Investigation and treatment of carbon pollution in LiZn ferrite ceramics prepared by spark plasma sintering

Abstract

In this study, lithium–zinc ferrite (LZF) ceramics were prepared by spark plasma sintering. Problem of carbon pollution was effectively resolved by annealing decarburization, formation of BN-coated carbon paper, and formation of protective layer of different metal foils (Ti, Mo, W, and Ta). The effects of carbon pollution and different protective layers on microstructure and dielectric and magnetic properties of LZF ceramics were studied comprehensively. Results reveal that annealing decarburization and BN-coated carbon paper could significantly improve resistance and saturation magnetization (Ms) of LZF, while real part of dielectric constant (ε′) and dielectric loss (tanδ) were significantly reduced.
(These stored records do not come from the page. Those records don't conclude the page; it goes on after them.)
ML-r²SCAN+rVV10 shifted to the HSE06 gap predicts that Be2Zr3K6Se3S8 in Cm, monoclinic has a maximum theoretical PV efficiency for a 0.5-micrometer-thick absorber (direct absorption only) of 13.6 %.
ML-r²SCAN+rVV10 shifted to the HSE06 gap predicts that CsCl5 in C2/m, monoclinic has a maximum theoretical PV efficiency for a 0.5-micrometer-thick absorber (direct absorption only) of 1.1 %.
ML-r²SCAN+rVV10 shifted to the HSE06 gap gives Nb3TeI7 in R-3c, rhombohedral a maximum theoretical PV efficiency for a 0.5-micrometer-thick absorber (direct absorption only) of 31.5 %.
ML-r²SCAN+rVV10 shifted to the HSE06 gap predicts that C8H8O4F2 in P-1 has a maximum theoretical PV efficiency for a 0.5-micrometer-thick absorber (direct absorption only) of 0.0 %.
ML-r²SCAN+rVV10 shifted to the HSE06 gap gives K3CeY2Te6 in C2/m a maximum theoretical PV efficiency for a 0.5-micrometer-thick absorber (direct absorption only) of 3.2 %.
ML-r²SCAN shifted to the HSE06 gap predicts that Cs2NaCo(CO)6 in P21/c has a maximum theoretical PV efficiency for a 0.5-micrometer-thick absorber (direct absorption only) of 0.0 %.
ML-r²SCAN shifted to the HSE06 gap predicts that Bi6PaGd3Ra2O18 in Cm, monoclinic has a maximum theoretical PV efficiency for a 0.5-micrometer-thick absorber (direct absorption only) of 0.5 %.
ML-r²SCAN+rVV10 shifted to the HSE06 gap gives Na2H21C19N5O9 in P-1, triclinic a maximum theoretical PV efficiency for a 0.5-micrometer-thick absorber (direct absorption only) of 3.9 %.
ML-r²SCAN shifted to the HSE06 gap gives Cs3Li2HgF9 in Cmcm a maximum theoretical PV efficiency for a 0.5-micrometer-thick absorber (direct absorption only) of 21.3 %.
ML-r²SCAN+U+rVV10 shifted to the HSE06 gap predicts that PbTlCl3 in P63/mmc, hexagonal has a maximum theoretical PV efficiency for a 0.5-micrometer-thick absorber (direct absorption only) of 0.2 %.
ML-r²SCAN shifted to the HSE06 gap+SOC gives NaTaAs2O7 in C2 a maximum theoretical PV efficiency for a 0.5-micrometer-thick absorber (direct absorption only) of 0.0 %.
ML-r²SCAN shifted to the HSE06 gap predicts that GdMg3N3 in P63/mmc has a maximum theoretical PV efficiency for a 0.5-micrometer-thick absorber (direct absorption only) of 12.9 %.
ML-r²SCAN shifted to the HSE06 gap predicts that LiYbW2O8 in P2/c has a maximum theoretical PV efficiency for a 0.5-micrometer-thick absorber (direct absorption only) of 0.0 %.
ML-r²SCAN shifted to the HSE06 gap gives BeHgS2 in Pmn21, orthorhombic a maximum theoretical PV efficiency for a 0.5-micrometer-thick absorber (direct absorption only) of 18.4 %.
ML-r²SCAN shifted to the HSE06 gap predicts that KH3As4O12 in P1, triclinic has a maximum theoretical PV efficiency for a 0.5-micrometer-thick absorber (direct absorption only) of 0.0 %.
ML-r²SCAN shifted to the HSE06 gap predicts that AlCsGeO4 in Imm2, orthorhombic has a maximum theoretical PV efficiency for a 0.5-micrometer-thick absorber (direct absorption only) of 0.0 %.
ML-r²SCAN+rVV10 shifted to the HSE06 gap gives Sn3H3N7O3 in P-1, triclinic a maximum theoretical PV efficiency for a 0.5-micrometer-thick absorber (direct absorption only) of 1.7 %.
ML-r²SCAN shifted to the HSE06 gap gives Hg2Cd3CaSe4S3 in Pnma, orthorhombic a maximum theoretical PV efficiency for a 0.5-micrometer-thick absorber (direct absorption only) of 23.5 %.
ML-r²SCAN shifted to the HSE06 gap predicts that NH4Li2Be2Cl7 in C2221, orthorhombic has a maximum theoretical PV efficiency for a 0.5-micrometer-thick absorber (direct absorption only) of 0.0 %.
ML-r²SCAN shifted to the HSE06 gap predicts that Ba9P2O(CN2)N8 in P-1 has a maximum theoretical PV efficiency for a 0.5-micrometer-thick absorber (direct absorption only) of 16.8 %.
ML-r²SCAN+U shifted to the HSE06 gap gives Mo3InZn2O8 in R-3, rhombohedral a maximum theoretical PV efficiency for a 0.5-micrometer-thick absorber (direct absorption only) of 6.4 %.
ML-r²SCAN shifted to the HSE06 gap predicts that GaMg3N3 in Pnma, orthorhombic has a maximum theoretical PV efficiency for a 0.5-micrometer-thick absorber (direct absorption only) of 11.2 %.
ML-r²SCAN shifted to the HSE06 gap predicts that LiEuGeO4 in Pnma has a maximum theoretical PV efficiency for a 0.5-micrometer-thick absorber (direct absorption only) of 0.8 %.
ML-r²SCAN shifted to the HSE06 gap gives Li20PN3Cl8 in Immm a maximum theoretical PV efficiency for a 0.5-micrometer-thick absorber (direct absorption only) of 2.0 %.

Within ML-DD-RSH-CAM, nitrogen incorporated on the oxygen sublattice (N$_{O}$) in O$_6$SnSrTe (P312, No. 149) (remark: further charges may be stable) is found to have a charge-state transition level (0/+) referenced to the VBM of 2.7 eV. Within ML-r2SCAN+rVV10, Na(110) on HfC(110) (rock salt structure) (remark: this method failed a lab check) is found to have an interfacial cleavage energy of 1.8 J/m^2. AlFeLi$_2$Mg$_4$O$_8$ (Cc, No. 9) was studied in ML-r2SCAN+U, where its G-modulus equals 90 GPa. Within ML-r2SCAN+rVV10, the AlGeHf$_3$LaNP(110) surface (P1, No. 1) is found to have a work function φ of 3.4 eV. AuCoInNb (F-43m, No. 216) was studied in ML-r²SCAN, where its plasma frequency ω$_p$ equals 2.2 eV. a-(BaO)$_{0.534}$(SiO$_2$)$_{0.419}$(Al$_2$O$_3$)$_{0.047}$ was studied in ML-r2SCAN+rVV10 (remark: a learned potential made the glass), where its ρ equals 4.3 g/cm³. orthorhombic antiperovskite Ca$_3$AsN(110) on top of post-perovskite CaPtO$_3$(110) was studied in ML-r2SCAN+rVV10 with HSE06 band edges, where its barrier height for holes going from Ca$_3$AsN to CaPtO$_3$ equals 1.1 eV. Pt3PdSi2 (Pmc21) was studied in ML-r²SCAN, where its plasma frequency ω$_p$ equals 3.5 eV. Within ML-r²SCAN, BaCa$_3$N$_8$S$_8$Si$_8$ (C2/c, No. 15) is found to have an electron effective mass m* of 1.4 m0. Within ML-r2SCAN+rVV10 with HSE06 band edges, the RuAl(110)–SiO$_2$(111) (α-cristobalite structure) interface is found to have an n-SBH of 4.5 eV. H$_2$S$_3$Si$_2$ (P-42$_1$c, No. 114) was studied in ML-HSE06, where its predicted band gap equals 4.3 eV. GdB$_6$/InAlP$_2$(110) was studied in ML-r2SCAN with HSE06 band edges (remark: this method failed a lab check; 4f levels left out), where its n-SBH equals 0.8 eV. lithium triniobate (LiNb$_3$O$_8$) (Cm, No. 8) was studied in ML-r2SCAN+U, where its E$_f$ equals -2.8 eV/atom. Within ML-r²SCAN, Sn2Nb2O7 (C2/c) is found to have a bulk modulus B of 62 GPa. Within ML-r²SCAN, N$_7$P$_3$Sr$_3$ (P2/c, No. 13) is found to have a hole effective mass m$_h$* of 1.7 m0. Within ML-r²SCAN, As$_2$Bi$_2$Ru (Ibam, No. 72) is found to have a bulk modulus B of 78 GPa. Within ML-HSE06, the Mn$_5$O$_8$(21-31) surface (R-3m, No. 166) (from the bulk band edges) is found to have a VBM depth below vacuum of 6.5 eV. O$_{36}$PtRa$_{12}$Sr$_5$U$_6$ (P-1, No. 2) was studied in ML-HSE06, where its predicted band gap equals 3.0 eV. Within ML-r2SCAN+rVV10 with HSE06 band edges, I4/mcm W5Si3(100) on Fm-3m MgSe(100) (remark: this method failed a lab check) is found to have an n-SBH of 0.7 eV. Within ML-r2SCAN+rVV10, bilayer ZrC4O2H4Cl2 (remark: this method failed a lab check) is found to have a reversible work of separation per unit interface area of 0.23 J/m^2. IrMnPd$_6$ (Fm-3m, No. 225) was studied in ML-r²SCAN, where its E$_f$ equals -0.1 eV/atom. Within ML-r2SCAN+rVV10, the In(101)–RuO$_2$(101) (rutile type) interface (remark: this method failed a lab check) is found to have an interfacial cleavage energy of 1.7 J/m^2. Within ML-r2SCAN on a learned potential's paths, V$_{Ir}$ migration in Ge$_4$IrPt (P-6m2, No. 187) (path: the easiest) is found to have a migration barrier E$_m$ of 2.4 eV. Within ML-HSE06, the (010) surface of HgZnSe2 (Pna21) (from the bulk band edges) is found to have a VBM depth below vacuum of 6.0 eV. Within ML-r²SCAN, the (01-12) surface of NaSnCl3 (R3c) is found to have a surface energy of 0.1 J/m^2. the Sb$_2$Si(110) surface (Pa-3, No. 205) was studied in ML-r²SCAN, where its work function φ equals 4.5 eV. the In$_2$N$_3$Ti$_5$(11-20) surface (R-3m, No. 166) was studied in ML-RPBE, where its *OH adsorption energy ΔE from RPBE equals -1.8 eV. Within ML-r²SCAN, the (001) surface of SrMgF4 (Cmcm) is found to have a surface energy of 0.6 J/m^2. Within an ML model of the study of adsorption in HSE06 (starting from r2SCAN+rVV10's structures), the (101) surface of Na2Ga2S3Se (C2) is found to have a CO adsorption energy (HSE06) of -0.3 eV. Within ML-HSE06, FrCl·H$_2$O (Pnma, No. 62) is found to have an ε$_∞$ of 2.4. Within ML-r2SCAN+rVV10 with HSE06 band edges, 1L-BiOI on a V(110) electrode (remark: this method failed a lab check) is found to have an n-SBH of -0.6 eV. BMoRe$_2$ (Cmcm, No. 63) was studied in ML-r²SCAN, where its G-modulus equals 191 GPa.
## glassy ZrO2-TiO2-HfO2 (molar ratio 53:25:22)
ML-r²SCAN results
remark: a learned potential made the glass
static relative permittivity ε_r: 24

## amorphous Hf53Ga20Nb16Se11 oxide
ML-r²SCAN results
remark: a learned potential made the glass
static relative permittivity ε_r: 17

## glassy Al2O3–HfO2–Lu2O3 (36 mol% Al2O3, 56.1 mol% HfO2, 7.9 mol% Lu2O3)
ML-r²SCAN results
remark: a learned potential made the glass
static relative permittivity ε_r: 13

## amorphous Ge22In12Te66
ML-r²SCAN results
remark: a learned potential made the glass
static relative permittivity ε_r: 28

## glassy In70S23Ge7
ML-r²SCAN results
remark: a learned potential made the glass
static relative permittivity ε_r: 29

## glassy N65Si35 (density 2.384 g/cm³)
ML-r²SCAN results
remark: a learned potential made the glass
static relative permittivity ε_r: 8

## glassy HfO2-Nb2O5 (molar ratio 95.3:4.7)
ML-r²SCAN results
remark: a learned potential made the glass
static relative permittivity ε_r: 20

## amorphous Hf73Al27 oxynitride with 45% N
ML-r²SCAN results
remark: a learned potential made the glass
static relative permittivity ε_r: 21

## glassy N34Si66 (density 2.607 g/cm³)
ML-r²SCAN results
remark: a learned potential made the glass
static relative permittivity ε_r: 14

## glassy Se56S27As17
ML-r²SCAN results
remark: a learned potential made the glass
static relative permittivity ε_r: 8

## glassy Sc0.55Hf0.45O1.48N0.16
ML-r²SCAN results
remark: a learned potential made the glass
static relative permittivity ε_r: 21

## glassy B2O3–SiO2–P2O5 (40.3 mol% B2O3, 50.7 mol% SiO2, 9 mol% P2O5)
ML-r²SCAN results
remark: a learned potential made the glass
static relative permittivity ε_r: 3.7

## glassy Al2O3–SiO2–B2O3 (33.6 mol% Al2O3, 57.1 mol% SiO2, 9.3 mol% B2O3)
ML-r²SCAN results
remark: a learned potential made the glass
static relative permittivity ε_r: 5.5

## glassy In2O3–Ga2O3–GeO2 (48.7 mol% In2O3, 25.2 mol% Ga2O3, 26.1 mol% GeO2)
ML-r²SCAN results
remark: a learned potential made the glass
static relative permittivity ε_r: 14

## amorphous Al59Y26Hf15 oxide
ML-r²SCAN results
remark: a learned potential made the glass
static relative permittivity ε_r: 13

## glassy Se35S31Ge26Si8
ML-r²SCAN results
remark: a learned potential made the glass
static relative permittivity ε_r: 7.4

## glassy B2O3–SiO2–Al2O3 (33.1 mol% B2O3, 46.2 mol% SiO2, 20.8 mol% Al2O3)
ML-r²SCAN results
remark: a learned potential made the glass
static relative permittivity ε_r: 4.4

## glassy In2O3–ZnO–TeO2 (56.2 mol% In2O3, 28.1 mol% ZnO, 15.6 mol% TeO2)
ML-r²SCAN results
remark: a learned potential made the glass
static relative permittivity ε_r: 16

## glassy Se48Sb44Si8
ML-r²SCAN results
remark: a learned potential made the glass
static relative permittivity ε_r: 22

## glassy Al2O3–HfO2–SiO2–Nb2O5 (31.3 mol% Al2O3, 43.5 mol% HfO2, 20.4 mol% SiO2, 4.8 mol% Nb2O5)
ML-r²SCAN results
remark: a learned potential made the glass
static relative permittivity ε_r: 12

## amorphous Ta72Al15Ba13 oxynitride with 16% N
ML-r²SCAN results
remark: a learned potential made the glass
static relative permittivity ε_r: 18

## amorphous Mg56Zr31Hf7Y6 oxynitride with 26% N
ML-r²SCAN results
remark: a learned potential made the glass
static relative permittivity ε_r: 18

## glassy Al2O3–SiO2–TiO2–Bi2O3 (59.8 mol% Al2O3, 24.6 mol% SiO2, 11.5 mol% TiO2, 4.1 mol% Bi2O3)
ML-r²SCAN results
remark: a learned potential made the glass
static relative permittivity ε_r: 9

## glassy Nb2O5–P2O5–B2O3 (47 mol% Nb2O5, 41 mol% P2O5, 12 mol% B2O3)
ML-r²SCAN results
remark: a learned potential made the glass
static relative permittivity ε_r: 12

## amorphous S72Ti28 oxide
ML-r²SCAN results
remark: a learned potential made the glass
static relative permittivity ε_r: 10

## amorphous Hf86Sc10Co4 oxide
ML-r²SCAN results
remark: a learned potential made the glass
static relative permittivity ε_r: 19

## glassy HfO2–SiO2–B2O3 (54.1 mol% HfO2, 35.4 mol% SiO2, 10.5 mol% B2O3)
ML-r²SCAN results
remark: a learned potential made the glass
static relative permittivity ε_r: 10

## glassy Se44Sb34As13Ge9
ML-r²SCAN results
remark: a learned potential made the glass
static relative permittivity ε_r: 22

## glassy SiO2-Al2O3-B2O3 (molar ratio 89.5:8.8:1.7)
ML-r²SCAN results
remark: a learned potential made the glass
static relative permittivity ε_r: 4.1

## glassy TiO2-GeO2 (molar ratio 58:42)
ML-r²SCAN results
remark: a learned potential made the glass
static relative permittivity ε_r: 15

## glassy Hf0.6Al0.2Si0.2O1.38N0.35
ML-r²SCAN results
remark: a learned potential made the glass
static relative permittivity ε_r: 15

## amorphous Al46Ge26Ni20Ga8 oxide
ML-r²SCAN results
remark: a learned potential made the glass
static relative permittivity ε_r: 9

ML estimates for materials that may not exist.

crystal  method  remark  result
C2/c YNbO4(22-1) on Cmcm MgTi2O5(001)  ML-r²SCAN+rVV10 with HSE06 band edges  -  valence band offset ΔE_v (positive if lower in MgTi2O5) -0.15 eV
Pna21 magnesium silicon nitride (010)/Fddd scandium(III) selenide (001) interface  ML-r²SCAN+rVV10 with HSE06 band edges  -  valence band offset ΔE_v (positive if lower in Sc2Se3) -1.29 eV
Fm-3m LiI(100) on F-43m GaAs(110)  ML-r²SCAN+rVV10 with HSE06 band edges  -  valence band offset ΔE_v (positive if lower in GaAs) -1.48 eV
P-4m2 InGaSb2 (100) [zincblende (110)]/Cmcm BaPdS2 (110) interface  ML-r²SCAN+rVV10 with HSE06 band edges  -  valence band offset ΔE_v (positive if lower in BaPdS2) 1.00 eV
R-3m strontium nitride bromide (10-14)/Pnnm ruthenium diantimonide (110) interface  ML-r²SCAN+rVV10 with HSE06 band edges  -  valence band offset ΔE_v (positive if lower in RuSb2) -0.63 eV
R-3m Bi4Te3 (10-11)/I-4 zinc indium telluride (100) interface  ML-r²SCAN+rVV10 with HSE06 band edges  -  valence band offset ΔE_v (positive if lower in ZnIn2Te4) 0.64 eV
F-43m indium antimonide (110)/F-43m indium phosphide (111)B interface, lattice match 3  ML-r²SCAN+rVV10 with HSE06 band edges  -  valence band offset ΔE_v (positive if lower in InP) 0.65 eV
I41/amd yttrium phosphate (100)/Fd-3m silicon (111) interface, lattice match 2  ML-r²SCAN+rVV10 with HSE06 band edges  -  valence band offset ΔE_v (positive if lower in Si) -4.67 eV
P-4m2 AlInAs2 (100) [zincblende (110)]/P-43m copper tantalum selenide (100) interface  ML-r²SCAN+rVV10 with HSE06 band edges  -  valence band offset ΔE_v (positive if lower in Cu3TaSe4) 0.39 eV
F-43m zinc sulfide (100)/F-43m gallium arsenide (100) interface  ML-r²SCAN+rVV10 with HSE06 band edges  -  valence band offset ΔE_v (positive if lower in GaAs) -1.33 eV
Fm-3m MgS(100) on P-3m1 Pr2O3(0001)  ML-r²SCAN+rVV10 with HSE06 band edges  4f levels left out  valence band offset ΔE_v (positive if lower in Pr2O3) 1.00 eV
Fm-3m Na2O(111) on I4/mcm TlInSe2(100)  ML-r²SCAN+rVV10 with HSE06 band edges  -  valence band offset ΔE_v (positive if lower in TlInSe2) 0.46 eV
Pnnm ruthenium diarsenide (001)/P21/m zirconium trisulfide (001) interface  ML-r²SCAN+rVV10 with HSE06 band edges  -  valence band offset ΔE_v (positive if lower in ZrS3) 1.07 eV
P-4m2 Si3Ge (110) [diamond structure (100)]/Fd-3m carbon (100) interface  ML-r²SCAN+rVV10 with HSE06 band edges  -  valence band offset ΔE_v (positive if lower in C) 0.57 eV
Pnma antimony trisulfide (100)/R-3c rhodium trifluoride (11-20) interface  ML-r²SCAN+rVV10 with HSE06 band edges  -  valence band offset ΔE_v (positive if lower in RhF3) 1.03 eV
I41/amd GdVO4(110) on F-43m SiGe(110)  ML-r²SCAN+rVV10 with HSE06 band edges  4f levels left out  valence band offset ΔE_v (positive if lower in SiGe) -3.99 eV
P42/mnm germanium dioxide (100)/R-3m KErSe2 (10-11) interface, lattice match 2  ML-r²SCAN+rVV10 with HSE06 band edges  4f levels left out  valence band offset ΔE_v (positive if lower in KErSe2) -3.11 eV
Pcca BiGaO3 (001)/Pm-3m lanthanum aluminate (110) interface  ML-r²SCAN+rVV10 with HSE06 band edges  -  valence band offset ΔE_v (positive if lower in LaAlO3) 0.75 eV
R-3c alumina (0001)/P-4m2 Si3Ge (112) [diamond structure (110)] interface  ML-r²SCAN+rVV10 with HSE06 band edges  -  valence band offset ΔE_v (positive if lower in Si3Ge) -3.73 eV
Fm-3m NaCl(100) on Fm-3m Cs2SnCl6(111)  ML-r²SCAN+rVV10 with HSE06 band edges  -  valence band offset ΔE_v (positive if lower in Cs2SnCl6) 0.47 eV
P4/nmm SrTiN2 (001)/R-3m boron (11-20) interface  ML-r²SCAN+rVV10 with HSE06 band edges  -  valence band offset ΔE_v (positive if lower in B) -1.75 eV
Fd-3m silicon (100)/P-4m2 InGaP2 (100) [zincblende (110)] interface  ML-r²SCAN+rVV10 with HSE06 band edges  -  valence band offset ΔE_v (positive if lower in InGaP2) 0.27 eV
P-421m AgYTe2 (100)/Imma nickel ferrite (010) [spinel (110)] interface, lattice match 2  ML-r²SCAN+rVV10 with HSE06 band edges  -  valence band offset ΔE_v (positive if lower in NiFe2O4) 1.56 eV
Pnma SrCO3(001) on Pnma SnSe(100)  ML-r²SCAN+rVV10 with HSE06 band edges  -  valence band offset ΔE_v (positive if lower in SnSe) -2.14 eV
Pnma praseodymium scandate (001)/I-42d copper indium diselenide (101) interface  ML-r²SCAN+rVV10 with HSE06 band edges  4f levels left out  valence band offset ΔE_v (positive if lower in CuInSe2) -2.22 eV
P42/nmc ZrO2(101) on F-43m BN(100)  ML-r²SCAN+rVV10 with HSE06 band edges  -  valence band offset ΔE_v (positive if lower in BN) -2.07 eV
Pbam lead zirconate (001)/I-42d CuBS2 (101) interface, lattice match 3  ML-r²SCAN+rVV10 with HSE06 band edges  -  valence band offset ΔE_v (positive if lower in CuBS2) -1.33 eV
Ibam SiSe2(010) on Pnma PbCl2(100)  ML-r²SCAN+rVV10 with HSE06 band edges  -  valence band offset ΔE_v (positive if lower in PbCl2) 1.77 eV
P63/mmc molybdenum disulfide (0001)/F-43m gallium arsenide (100) interface  ML-r²SCAN+rVV10 with HSE06 band edges  -  valence band offset ΔE_v (positive if lower in GaAs) -0.94 eV
Pm-3m BaSnO3(110) on P-43m Cu3TaTe4(110)  ML-r²SCAN+rVV10 with HSE06 band edges  -  valence band offset ΔE_v (positive if lower in Cu3TaTe4) -2.58 eV
P-3m1 ZrS2(0001) on Pm-3m SrTiO3(110), fit 3  ML-r²SCAN+rVV10 with HSE06 band edges  -  valence band offset ΔE_v (positive if lower in SrTiO3) 0.30 eV
Immm LiC (011)/P21/c barium orthotitanate (10-1) interface  ML-r²SCAN+rVV10 with HSE06 band edges  -  valence band offset ΔE_v (positive if lower in Ba2TiO4) 0.21 eV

X-ray diffraction patterns indicate that all selected protective layers can provide good spinel-phase LZF ceramics. The utilization of metallic foil as protective layer can effectively reduce carburization, improve the resistance of LZF ceramics, and reduce ε′ and tanδ values. X-ray photoemission spectroscopy and Raman spectroscopy results reveal that cations with the highest valence state replace Fe3+ at B-site. The use of metal foil protective layer leads to the infiltration of metal ions into LZF lattice, leading to the increase in the lattice constant and decrease in the Ms value. This study deepens the understanding of carburization during SPS, providing a reference scheme for future applications.